Directions for this task — Once you find the line with "energy 11.99 eV" in the entries below, return exactly every line from it through the line with "energy 0.47 J/m²".

Start of Block

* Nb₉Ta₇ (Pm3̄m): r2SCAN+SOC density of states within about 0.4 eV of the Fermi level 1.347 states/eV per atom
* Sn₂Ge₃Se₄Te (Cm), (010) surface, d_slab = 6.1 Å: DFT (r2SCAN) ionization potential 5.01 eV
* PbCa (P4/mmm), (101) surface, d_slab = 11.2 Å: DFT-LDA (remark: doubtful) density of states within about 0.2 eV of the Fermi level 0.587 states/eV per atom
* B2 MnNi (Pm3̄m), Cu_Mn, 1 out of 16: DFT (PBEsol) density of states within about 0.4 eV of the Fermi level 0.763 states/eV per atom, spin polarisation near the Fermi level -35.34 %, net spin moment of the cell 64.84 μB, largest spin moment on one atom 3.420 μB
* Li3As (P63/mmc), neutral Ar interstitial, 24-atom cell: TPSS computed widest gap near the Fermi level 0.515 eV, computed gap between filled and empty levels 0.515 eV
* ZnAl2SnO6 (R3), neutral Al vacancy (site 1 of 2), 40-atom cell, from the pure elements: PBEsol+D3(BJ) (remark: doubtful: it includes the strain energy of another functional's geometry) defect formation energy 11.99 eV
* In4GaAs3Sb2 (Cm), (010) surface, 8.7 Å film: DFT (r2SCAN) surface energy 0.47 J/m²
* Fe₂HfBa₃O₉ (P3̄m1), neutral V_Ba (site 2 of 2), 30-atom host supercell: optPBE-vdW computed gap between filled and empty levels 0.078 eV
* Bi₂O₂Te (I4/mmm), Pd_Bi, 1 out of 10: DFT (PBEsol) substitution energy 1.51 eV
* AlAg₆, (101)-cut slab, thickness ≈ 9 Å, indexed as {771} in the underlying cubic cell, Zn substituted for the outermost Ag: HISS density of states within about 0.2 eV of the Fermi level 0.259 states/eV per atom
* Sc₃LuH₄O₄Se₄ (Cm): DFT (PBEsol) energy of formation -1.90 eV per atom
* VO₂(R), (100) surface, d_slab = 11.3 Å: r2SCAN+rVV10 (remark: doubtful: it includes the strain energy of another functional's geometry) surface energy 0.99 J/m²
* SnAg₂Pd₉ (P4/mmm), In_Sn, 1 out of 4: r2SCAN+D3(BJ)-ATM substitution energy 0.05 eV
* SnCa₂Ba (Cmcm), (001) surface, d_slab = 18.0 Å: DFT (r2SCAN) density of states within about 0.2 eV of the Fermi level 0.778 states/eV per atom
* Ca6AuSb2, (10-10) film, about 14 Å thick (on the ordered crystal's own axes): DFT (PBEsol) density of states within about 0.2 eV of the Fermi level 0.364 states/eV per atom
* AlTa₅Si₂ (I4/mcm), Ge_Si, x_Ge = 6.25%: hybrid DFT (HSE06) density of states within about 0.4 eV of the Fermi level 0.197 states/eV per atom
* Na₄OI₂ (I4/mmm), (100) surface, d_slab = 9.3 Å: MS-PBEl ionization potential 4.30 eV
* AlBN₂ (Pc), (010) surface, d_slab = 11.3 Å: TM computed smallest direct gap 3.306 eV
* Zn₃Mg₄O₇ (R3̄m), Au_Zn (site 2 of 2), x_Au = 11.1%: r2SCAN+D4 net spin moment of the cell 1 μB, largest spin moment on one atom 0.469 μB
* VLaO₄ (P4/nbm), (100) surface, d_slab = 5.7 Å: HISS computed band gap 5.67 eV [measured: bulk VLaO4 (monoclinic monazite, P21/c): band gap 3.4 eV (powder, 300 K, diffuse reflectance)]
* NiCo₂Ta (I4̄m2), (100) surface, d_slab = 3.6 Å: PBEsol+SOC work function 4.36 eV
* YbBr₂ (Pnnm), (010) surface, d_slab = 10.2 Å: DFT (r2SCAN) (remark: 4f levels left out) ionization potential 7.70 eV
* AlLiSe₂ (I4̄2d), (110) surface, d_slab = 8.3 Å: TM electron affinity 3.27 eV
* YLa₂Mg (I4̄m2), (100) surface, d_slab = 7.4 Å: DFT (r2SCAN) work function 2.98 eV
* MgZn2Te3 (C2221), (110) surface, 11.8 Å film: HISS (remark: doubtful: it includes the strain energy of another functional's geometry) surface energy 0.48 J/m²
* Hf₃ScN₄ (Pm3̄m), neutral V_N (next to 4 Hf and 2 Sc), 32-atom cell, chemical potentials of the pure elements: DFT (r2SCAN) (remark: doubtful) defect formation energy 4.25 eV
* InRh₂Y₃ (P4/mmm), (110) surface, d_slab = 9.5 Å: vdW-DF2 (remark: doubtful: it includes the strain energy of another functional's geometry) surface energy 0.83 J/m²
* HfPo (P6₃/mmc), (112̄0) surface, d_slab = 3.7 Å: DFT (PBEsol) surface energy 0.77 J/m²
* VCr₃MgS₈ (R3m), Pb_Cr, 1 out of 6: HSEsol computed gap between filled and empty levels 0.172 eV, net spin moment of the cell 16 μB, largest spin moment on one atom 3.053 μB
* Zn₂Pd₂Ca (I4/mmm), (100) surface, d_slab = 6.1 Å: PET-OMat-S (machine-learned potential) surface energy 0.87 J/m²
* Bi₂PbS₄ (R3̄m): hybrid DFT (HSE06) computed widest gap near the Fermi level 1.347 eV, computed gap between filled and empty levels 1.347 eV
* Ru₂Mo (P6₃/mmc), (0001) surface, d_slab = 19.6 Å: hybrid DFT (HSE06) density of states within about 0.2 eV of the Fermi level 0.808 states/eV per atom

End of Block

Task result —
* ZnAl2SnO6 (R3), neutral Al vacancy (site 1 of 2), 40-atom cell, from the pure elements: PBEsol+D3(BJ) (remark: doubtful: it includes the strain energy of another functional's geometry) defect formation energy 11.99 eV
* In4GaAs3Sb2 (Cm), (010) surface, 8.7 Å film: DFT (r2SCAN) surface energy 0.47 J/m²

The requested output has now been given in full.